# [WORK TO COMPLETE]
Use the review of the play "Heartless" to answer these short questions.
1. In which part of New York did Sam Shepard start out in the early '60s, according to the review?
2. Which actor plays Sally's sister, Lucy?
3. Who staged the production?
***** GIVEN TEXT
It’s hard to believe that Sam Shepard has been writing for the American theater for nearly half a century. But it’s true: the cowboy playwright behind "True West," "Buried Child" and other modern classics started out in the early ’60s in the East Village.

His latest work, a glum, existential puzzle called "Heartless," almost feels like a return to his early days of avant-garde experiments. Or, if you want to be less charitable, it’s as if Shepard were trying to write an Edward Albee play. As in your typical Albee, there’s a bitter, articulate matriarch and existential head games played on a hapless houseguest among other surreal flourishes.

In a roomy, gloomy house overlooking the Los Angeles grid, we get to know the members of a strange family of women. There's the bratty, brooding Sally, played by Julianne Nicholson, who has a long scar down her chest where she had a heart transplant as a child. Sally’s spinsterish sister, Lucy, played by the superb, intense Jenny Bacon, clumps around the house resentfully. Their batty, wheelchair bound mother, grandly incarnated by Lois Smith, is pushed around by the mostly mute Betty Gilpin.

Caught in this gothic web is Gary Cole’s literature professor Roscoe, who has left his wife and is crashing at the house.

It’s a credit to the handsome, spooky production, evocatively staged by Daniel Aukin that the script’s thinness and shagginess doesn’t really irritate until the second act.

Heartless is a mysterious play peppered with clues but one has little desire to put them together. Instead, the self-consciously poetic narrative feels like cryptic vamping for its own sake. The result is a piece lacking most major organs, not just the blood-pumping one.
**********
***** SUPPLIED ENTRIES
Relaxed point defects in ScSiTe3 (P-1)

Each is one defect in a periodic cell, named by the atoms that it adds and removes. Nearby atoms may have rearranged, and its site needn't be the most stable one. Unless it was free, the lattice is the bulk crystal's, which may come from another functional.

Sc in place of one Te atom (Sc11Si10Te29, charge +3), relaxed in r2SCAN+rVV10:
50
Lattice="7.6601 4.5526 6.7973 10.2884 -6.4193 -0.0184 7.4675 8.2831 -6.7424" pbc="T T T"
Te 6.772 7.227 -5.256
Te 13.796 3.115 -5.124
Te 10.34 5.12 -5.096
Si 11.927 0.016 -3.859
Si 8.609 6.452 -3.738
Si 15.659 6.022 -3.562
Sc 16.26 3.016 -3.522
Sc 19.828 5.093 -3.444
Sc 5.446 5.296 -3.419
Sc 12.797 5.278 -3.428
Sc 12.962 9.39 -3.375
Sc 9.043 3.001 -3.172
Si 13.02 1.889 -3.061
Si 9.855 8.236 -2.971
Te 11.104 -1.204 -1.81
Te 14.952 1.118 -1.66
Te 4.288 3.222 -1.68
Te 22.206 5.122 -1.698
Te 7.857 5.188 -1.698
Te 7.809 0.956 -1.574
Te 18.529 3.174 -1.606
Te 11.516 3.287 -1.614
Te 18.938 7.345 -1.628
Te 11.774 7.372 -1.576
Te 15.387 9.541 -1.589
Sc 16.742 7.682 0.132
Te 21.084 3.171 1.518
Te 9.97 -3.212 1.58
Te 13.558 -1.093 1.617
Te 6.536 -1.042 1.617
Te 3.14 1.105 1.648
Te 13.948 3.134 1.554
Te 10.441 5.326 1.57
Te 17.393 1.157 1.685
Te 6.831 3.105 1.668
Te 17.473 5.332 1.666
Te 14.261 7.616 1.712
Te 10.219 1.074 1.762
Si 12.383 4.517 2.947
Si 15.513 -1.909 2.982
Sc 19.832 1.147 3.338
Sc 12.727 1.194 3.347
Sc 16.256 3.217 3.421
Sc 9.243 3.388 3.366
Si 9.369 -0.315 3.69
Si 16.663 -0.077 3.79
Si 13.536 6.314 3.838
Te 11.635 3.322 5.059
Te 15.056 1.278 5.19
Te 8.343 5.565 5.171

Sc in place of one Te atom (Sc11Si10Te29, charge +5), relaxed in r2SCAN+rVV10:
50
Lattice="7.6601 4.5526 6.7973 10.2884 -6.4193 -0.0184 7.4675 8.2831 -6.7424" pbc="T T T"
Te 13.718 3.252 -5.267
Te 10.199 5.176 -5.212
Te 16.806 0.911 -5.092
Si 8.623 6.601 -3.891
Si 15.828 6.573 -3.804
Si 12.089 -0.206 -3.74
Si 12.241 2.06 -3.683
Sc 5.589 4.99 -3.706
Sc 16.21 3.378 -3.585
Sc 12.621 5.361 -3.487
Sc 9.131 3.081 -3.4
Sc 19.749 5.233 -3.332
Sc 12.93 9.377 -3.24
Si 9.765 8.36 -2.944
Te 7.913 5.268 -1.797
Te 15.04 5.251 -1.768
Te 11.149 -1.322 -1.741
Te 11.469 3.238 -1.659
Te 4.347 3.29 -1.653
Te 7.916 1.095 -1.597
Te 18.384 3.276 -1.624
Te 22.126 5.154 -1.595
Te 11.652 7.412 -1.565
Te 18.976 7.535 -1.625
Te 15.389 9.729 -1.583
Sc 16.093 -1.21 0.136
P -6.878 -0.714 -16.066
P -6.977 -5.872 -16.017
P 0.641 -3.351 -15.962
P -1.851 -0.885 -15.954
Si -3.093 -4.538 -14.835
Si -3.087 -9.57 -14.666
Si -8.208 -9.538 -14.716
Si -5.587 -7.052 -14.683
Si -0.603 -7.04 -14.749
Si -5.661 -2.033 -14.671
Si -8.168 -4.536 -14.629
Si -0.484 -1.974 -14.571
P -4.404 -5.653 -13.377
P -1.924 -3.227 -13.372
P -1.76 -8.354 -13.315
P -6.989 -8.207 -13.339
P 0.761 -5.883 -13.344
P -4.289 -0.843 -13.299
P -6.835 -3.367 -13.244
P 0.697 -0.59 -13.24
Si -5.648 -9.548 -12.109
Si -3.096 -6.979 -12.125
Si -0.567 -4.511 -12.125
Si -8.165 -1.966 -12.072
Na 0.455 -7.907 -11.108
Na -6.595 -5.961 -11.084
Na -4.514 -3.035 -11.145
Na -1.579 -0.88 -11.103
P -4.454 -8.173 -10.847
P -1.783 -5.789 -10.802
P 0.6 -3.132 -10.842
P -6.774 -0.836 -10.772
P -0.715 -9.292 -8.806
P -8.213 -6.886 -8.778
P -5.856 -4.204 -8.793
P -3.168 -1.836 -8.781
Na -6.058 -9.13 -8.528
Na -2.963 -7.173 -8.523
Na -1.017 -4.052 -8.531
Na -8.106 -2.082 -8.494
Si 0.611 -8.075 -7.515
Si -7.039 -5.526 -7.483
Si -4.505 -3.035 -7.489
Si -1.944 -0.518 -7.496
P -0.754 -6.684 -6.368
P -8.253 -9.422 -6.308
P -3.285 -9.221 -6.286
P -8.382 -4.159 -6.277
P -0.613 -1.851 -6.267
P -5.831 -1.664 -6.278
P -5.683 -6.835 -6.25
P -3.182 -4.368 -6.247
Si -7.085 -8.037 -4.954
Si 0.567 -5.507 -4.969
Si -1.909 -8.021 -4.941
Si -7.014 -2.997 -4.882
Si -2.004 -2.995 -4.902
Si -4.499 -0.478 -4.907
Si 0.602 -0.51 -4.91
Si -4.508 -5.51 -4.83
P -5.711 -9.173 -3.567
P -8.275 -6.672 -3.6
P -0.635 -4.192 -3.558
P -0.722 -9.355 -3.542
P -3.259 -6.878 -3.509
P -8.405 -1.833 -3.503
P -3.139 -1.622 -3.491
P -5.848 -4.305 -3.42
Si -9.584 -7.991 -2.358
Si -7.109 -0.386 -2.39
Si -1.943 -5.521 -2.303
Si -4.431 -2.975 -2.267
Na -5.702 -6.904 -1.446
Na -8.43 -4.589 -1.393
Na -0.972 -2.23 -1.322
Na -2.523 -8.995 -1.188
P -8.194 -9.088 -1.041
P -0.608 -6.726 -0.997
P -3.218 -4.297 -0.952
P -5.893 -1.689 -1.026

Relaxed structures from a DFT study of anatase TiO2 with 2 Lu for Ti and 1 O vacancy in 12 formula units; lowest arrangement found, stress-free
**********
# [TASK OUTPUT]
1. The East Village
2. Jenny Bacon
3. Daniel Aukin